* **Excerpt**:
'''

1 Introduction

Recently, investigation of the electronic properties of binary compounds of SnT family (T = As, Sb, Te, S, Se, P) has garnered a lot of attention [1,2,3,4]. These materials exhibit novel properties and are considered as sister compounds of topological materials (e.g., topological semimetals and topological crystalline insulators), while some were also found to be superconductors [5]. The SnT family of compounds are also candidate materials for topological superconductivity. In the context of superconductivity, In doped SnTe was found to host an unusual pairing mechanism [6,7,8]. Among the members of this family of materials, being host to anisotropic properties, the materials with NaCl-type structure are most widely studied [9,10,11,12,13]. Even though the NaCl-type structural compounds are not layered, due to highly symmetric nature of NaCl-type SnT, it is possible that due to the presence of a single crystallographically independent site for Sn, the typical mixed valence state of Sn (Sn4 + (5s0) and Sn2 + (5s2)) becomes naturally forbidden. This is quite similar to the case of BaBiO3 where upon doping with Potassium a high temperature superconducting phase was obtained [14, 15]. Therefore, it becomes highly probable that NaCl-type SnT materials may exhibit high Tc superconductivity.

'''

* **Exercise set**:
1. Answer these questions using the text on SnT compounds above.
(a) Which two kinds of topological materials are named as sister compounds of the SnT family?
(b) What structure do the most widely studied members of the family have?
(c) What was BaBiO3 doped with to get a high temperature superconducting phase?
2. List all the chemical symbols that T can stand for, according to the text on SnT compounds.

* **Excerpted data**:
'''

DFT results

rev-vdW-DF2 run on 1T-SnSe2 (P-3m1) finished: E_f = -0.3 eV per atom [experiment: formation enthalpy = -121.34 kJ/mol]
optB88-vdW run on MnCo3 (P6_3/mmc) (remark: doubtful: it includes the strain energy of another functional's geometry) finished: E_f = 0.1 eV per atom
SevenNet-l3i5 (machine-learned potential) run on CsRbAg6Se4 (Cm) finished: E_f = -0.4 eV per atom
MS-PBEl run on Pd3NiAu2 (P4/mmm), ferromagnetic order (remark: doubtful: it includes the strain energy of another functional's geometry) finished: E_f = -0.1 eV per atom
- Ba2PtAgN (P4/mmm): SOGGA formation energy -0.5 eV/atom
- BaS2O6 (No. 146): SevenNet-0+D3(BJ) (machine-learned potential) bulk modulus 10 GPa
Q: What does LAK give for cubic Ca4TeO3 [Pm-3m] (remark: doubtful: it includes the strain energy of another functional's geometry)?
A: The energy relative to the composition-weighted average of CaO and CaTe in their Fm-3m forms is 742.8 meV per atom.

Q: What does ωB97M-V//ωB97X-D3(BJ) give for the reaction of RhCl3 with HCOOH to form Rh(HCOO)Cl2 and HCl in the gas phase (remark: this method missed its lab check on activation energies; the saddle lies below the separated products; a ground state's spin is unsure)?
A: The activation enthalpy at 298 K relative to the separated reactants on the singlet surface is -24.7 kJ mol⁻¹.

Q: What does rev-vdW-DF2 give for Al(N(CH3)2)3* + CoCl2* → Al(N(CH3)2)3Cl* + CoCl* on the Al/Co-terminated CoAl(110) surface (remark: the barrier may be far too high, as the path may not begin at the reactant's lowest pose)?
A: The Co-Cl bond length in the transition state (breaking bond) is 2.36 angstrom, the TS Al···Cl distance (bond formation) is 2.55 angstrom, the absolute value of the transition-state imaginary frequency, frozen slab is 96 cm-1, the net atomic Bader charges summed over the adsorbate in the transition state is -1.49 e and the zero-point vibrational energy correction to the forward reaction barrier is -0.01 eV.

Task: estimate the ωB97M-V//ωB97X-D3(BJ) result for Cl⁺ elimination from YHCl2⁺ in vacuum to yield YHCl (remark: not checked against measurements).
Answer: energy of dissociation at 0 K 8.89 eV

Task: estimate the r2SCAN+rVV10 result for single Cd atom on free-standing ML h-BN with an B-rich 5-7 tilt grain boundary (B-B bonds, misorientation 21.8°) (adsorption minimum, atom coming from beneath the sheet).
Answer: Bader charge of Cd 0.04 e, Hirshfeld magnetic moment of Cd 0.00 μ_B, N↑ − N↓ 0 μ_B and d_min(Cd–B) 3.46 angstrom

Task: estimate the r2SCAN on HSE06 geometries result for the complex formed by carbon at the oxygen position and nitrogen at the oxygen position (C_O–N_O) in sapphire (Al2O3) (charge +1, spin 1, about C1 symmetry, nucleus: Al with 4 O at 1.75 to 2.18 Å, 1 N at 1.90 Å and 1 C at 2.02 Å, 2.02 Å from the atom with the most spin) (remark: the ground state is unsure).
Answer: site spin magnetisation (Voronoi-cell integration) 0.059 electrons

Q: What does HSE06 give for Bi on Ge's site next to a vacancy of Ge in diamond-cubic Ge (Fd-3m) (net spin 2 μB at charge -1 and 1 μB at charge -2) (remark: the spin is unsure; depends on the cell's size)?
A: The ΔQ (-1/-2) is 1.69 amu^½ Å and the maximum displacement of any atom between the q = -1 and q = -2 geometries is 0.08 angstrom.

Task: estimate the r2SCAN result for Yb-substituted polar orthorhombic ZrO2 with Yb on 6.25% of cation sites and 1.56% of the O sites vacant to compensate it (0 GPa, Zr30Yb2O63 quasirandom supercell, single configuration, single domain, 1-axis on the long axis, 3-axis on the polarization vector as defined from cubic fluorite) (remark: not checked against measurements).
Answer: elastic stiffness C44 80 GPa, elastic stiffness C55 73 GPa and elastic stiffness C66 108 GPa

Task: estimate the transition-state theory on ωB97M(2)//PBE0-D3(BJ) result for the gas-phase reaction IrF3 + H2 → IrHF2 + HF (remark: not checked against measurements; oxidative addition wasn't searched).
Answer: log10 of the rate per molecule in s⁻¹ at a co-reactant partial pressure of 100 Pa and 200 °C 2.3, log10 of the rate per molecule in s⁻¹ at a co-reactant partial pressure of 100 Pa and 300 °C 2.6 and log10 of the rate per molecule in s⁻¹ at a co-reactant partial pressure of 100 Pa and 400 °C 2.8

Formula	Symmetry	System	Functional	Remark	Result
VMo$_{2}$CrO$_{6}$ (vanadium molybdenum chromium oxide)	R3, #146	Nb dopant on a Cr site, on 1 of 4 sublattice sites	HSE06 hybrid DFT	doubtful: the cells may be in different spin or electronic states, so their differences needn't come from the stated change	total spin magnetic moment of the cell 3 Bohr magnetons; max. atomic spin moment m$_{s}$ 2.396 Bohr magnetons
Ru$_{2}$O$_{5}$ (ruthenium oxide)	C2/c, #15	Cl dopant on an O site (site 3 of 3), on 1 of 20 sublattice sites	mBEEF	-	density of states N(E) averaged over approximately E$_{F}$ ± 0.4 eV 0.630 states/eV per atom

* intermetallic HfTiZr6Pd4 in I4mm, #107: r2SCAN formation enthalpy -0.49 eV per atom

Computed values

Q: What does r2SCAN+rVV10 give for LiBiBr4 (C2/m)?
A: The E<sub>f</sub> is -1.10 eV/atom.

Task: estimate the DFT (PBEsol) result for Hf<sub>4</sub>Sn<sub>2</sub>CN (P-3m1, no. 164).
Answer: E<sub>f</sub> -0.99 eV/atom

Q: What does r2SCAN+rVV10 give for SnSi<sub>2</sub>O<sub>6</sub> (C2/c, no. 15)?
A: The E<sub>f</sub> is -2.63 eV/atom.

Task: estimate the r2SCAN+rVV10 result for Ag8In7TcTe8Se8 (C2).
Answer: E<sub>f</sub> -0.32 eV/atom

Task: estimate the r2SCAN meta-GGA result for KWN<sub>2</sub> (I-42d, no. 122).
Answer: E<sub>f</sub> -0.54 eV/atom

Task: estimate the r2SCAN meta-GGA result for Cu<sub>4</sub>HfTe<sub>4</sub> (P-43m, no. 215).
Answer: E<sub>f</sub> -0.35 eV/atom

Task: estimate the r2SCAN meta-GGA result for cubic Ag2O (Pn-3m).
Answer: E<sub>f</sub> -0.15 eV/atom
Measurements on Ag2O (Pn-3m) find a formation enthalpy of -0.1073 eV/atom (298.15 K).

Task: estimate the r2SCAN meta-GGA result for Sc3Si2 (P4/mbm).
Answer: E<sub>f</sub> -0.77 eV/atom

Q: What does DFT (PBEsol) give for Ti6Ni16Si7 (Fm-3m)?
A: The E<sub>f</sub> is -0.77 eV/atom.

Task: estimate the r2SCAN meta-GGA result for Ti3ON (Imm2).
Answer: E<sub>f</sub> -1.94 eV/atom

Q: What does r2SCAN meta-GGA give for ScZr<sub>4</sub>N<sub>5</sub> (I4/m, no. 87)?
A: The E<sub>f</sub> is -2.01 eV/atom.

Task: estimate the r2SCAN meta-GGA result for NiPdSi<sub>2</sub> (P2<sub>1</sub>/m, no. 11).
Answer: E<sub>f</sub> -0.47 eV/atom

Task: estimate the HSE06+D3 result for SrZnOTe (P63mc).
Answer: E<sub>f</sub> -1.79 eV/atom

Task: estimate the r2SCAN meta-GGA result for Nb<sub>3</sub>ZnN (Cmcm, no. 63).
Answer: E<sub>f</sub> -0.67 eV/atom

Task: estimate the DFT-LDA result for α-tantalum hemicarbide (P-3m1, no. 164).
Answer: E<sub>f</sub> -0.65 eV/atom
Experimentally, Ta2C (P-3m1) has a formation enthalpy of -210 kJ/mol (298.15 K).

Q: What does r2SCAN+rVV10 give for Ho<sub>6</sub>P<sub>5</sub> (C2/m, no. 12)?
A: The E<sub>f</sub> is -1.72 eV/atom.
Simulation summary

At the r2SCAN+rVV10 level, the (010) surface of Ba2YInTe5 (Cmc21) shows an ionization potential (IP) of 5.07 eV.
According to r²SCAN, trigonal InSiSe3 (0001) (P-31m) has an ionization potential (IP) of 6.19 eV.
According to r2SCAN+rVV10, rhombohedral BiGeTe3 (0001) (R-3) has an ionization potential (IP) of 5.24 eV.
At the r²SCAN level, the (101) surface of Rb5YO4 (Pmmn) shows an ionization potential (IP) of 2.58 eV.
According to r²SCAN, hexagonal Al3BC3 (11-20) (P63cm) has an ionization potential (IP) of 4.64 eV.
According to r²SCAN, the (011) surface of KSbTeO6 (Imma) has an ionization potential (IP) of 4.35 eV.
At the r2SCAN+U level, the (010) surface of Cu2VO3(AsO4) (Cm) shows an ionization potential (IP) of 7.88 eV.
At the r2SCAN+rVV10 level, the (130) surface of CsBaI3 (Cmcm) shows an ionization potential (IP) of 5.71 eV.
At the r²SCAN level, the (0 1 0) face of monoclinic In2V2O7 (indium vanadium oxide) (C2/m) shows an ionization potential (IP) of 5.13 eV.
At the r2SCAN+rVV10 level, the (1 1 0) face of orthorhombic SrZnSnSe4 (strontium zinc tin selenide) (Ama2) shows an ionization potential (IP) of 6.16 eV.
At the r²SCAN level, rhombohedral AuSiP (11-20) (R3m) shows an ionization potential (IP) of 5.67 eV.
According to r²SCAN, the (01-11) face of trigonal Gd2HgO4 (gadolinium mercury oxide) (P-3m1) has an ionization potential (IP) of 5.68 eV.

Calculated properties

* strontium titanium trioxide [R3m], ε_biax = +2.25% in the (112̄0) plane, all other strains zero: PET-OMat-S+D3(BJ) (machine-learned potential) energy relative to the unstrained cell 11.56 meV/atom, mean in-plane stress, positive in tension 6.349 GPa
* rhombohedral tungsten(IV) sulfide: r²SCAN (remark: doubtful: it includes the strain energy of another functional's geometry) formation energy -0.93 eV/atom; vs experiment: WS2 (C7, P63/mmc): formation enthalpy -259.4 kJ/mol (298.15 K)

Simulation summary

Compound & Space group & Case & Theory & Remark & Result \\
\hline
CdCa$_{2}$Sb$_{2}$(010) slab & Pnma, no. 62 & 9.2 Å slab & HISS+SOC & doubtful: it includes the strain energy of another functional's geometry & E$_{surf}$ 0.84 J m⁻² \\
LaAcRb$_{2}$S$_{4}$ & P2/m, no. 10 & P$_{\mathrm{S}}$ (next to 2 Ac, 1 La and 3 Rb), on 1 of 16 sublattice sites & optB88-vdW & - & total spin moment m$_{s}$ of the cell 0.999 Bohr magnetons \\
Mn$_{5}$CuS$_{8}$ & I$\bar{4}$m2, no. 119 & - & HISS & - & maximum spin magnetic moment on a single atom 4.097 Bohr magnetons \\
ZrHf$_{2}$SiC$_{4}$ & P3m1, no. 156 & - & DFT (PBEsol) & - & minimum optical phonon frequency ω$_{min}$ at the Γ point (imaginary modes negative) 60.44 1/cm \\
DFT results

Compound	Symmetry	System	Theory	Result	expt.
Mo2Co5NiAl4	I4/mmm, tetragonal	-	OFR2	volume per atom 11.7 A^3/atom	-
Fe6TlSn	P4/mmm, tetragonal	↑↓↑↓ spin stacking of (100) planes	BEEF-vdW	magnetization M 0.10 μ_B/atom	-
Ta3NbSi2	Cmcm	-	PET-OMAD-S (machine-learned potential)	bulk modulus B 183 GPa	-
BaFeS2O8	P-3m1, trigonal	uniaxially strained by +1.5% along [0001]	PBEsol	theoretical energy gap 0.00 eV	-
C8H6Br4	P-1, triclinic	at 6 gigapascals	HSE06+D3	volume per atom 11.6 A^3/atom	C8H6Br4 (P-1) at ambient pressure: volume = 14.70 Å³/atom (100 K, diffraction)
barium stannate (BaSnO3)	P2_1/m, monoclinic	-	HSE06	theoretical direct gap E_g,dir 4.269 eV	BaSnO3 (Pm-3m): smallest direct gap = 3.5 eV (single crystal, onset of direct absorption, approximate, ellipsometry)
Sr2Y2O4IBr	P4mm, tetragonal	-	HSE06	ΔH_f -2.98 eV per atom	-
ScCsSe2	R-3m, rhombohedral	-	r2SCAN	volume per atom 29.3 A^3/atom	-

'''

* **Answers for this exercise**:
1.
(a) Topological semimetals and topological crystalline insulators.
(b) The NaCl-type structure.
(c) Potassium.

2. As, Sb, Te, S, Se, P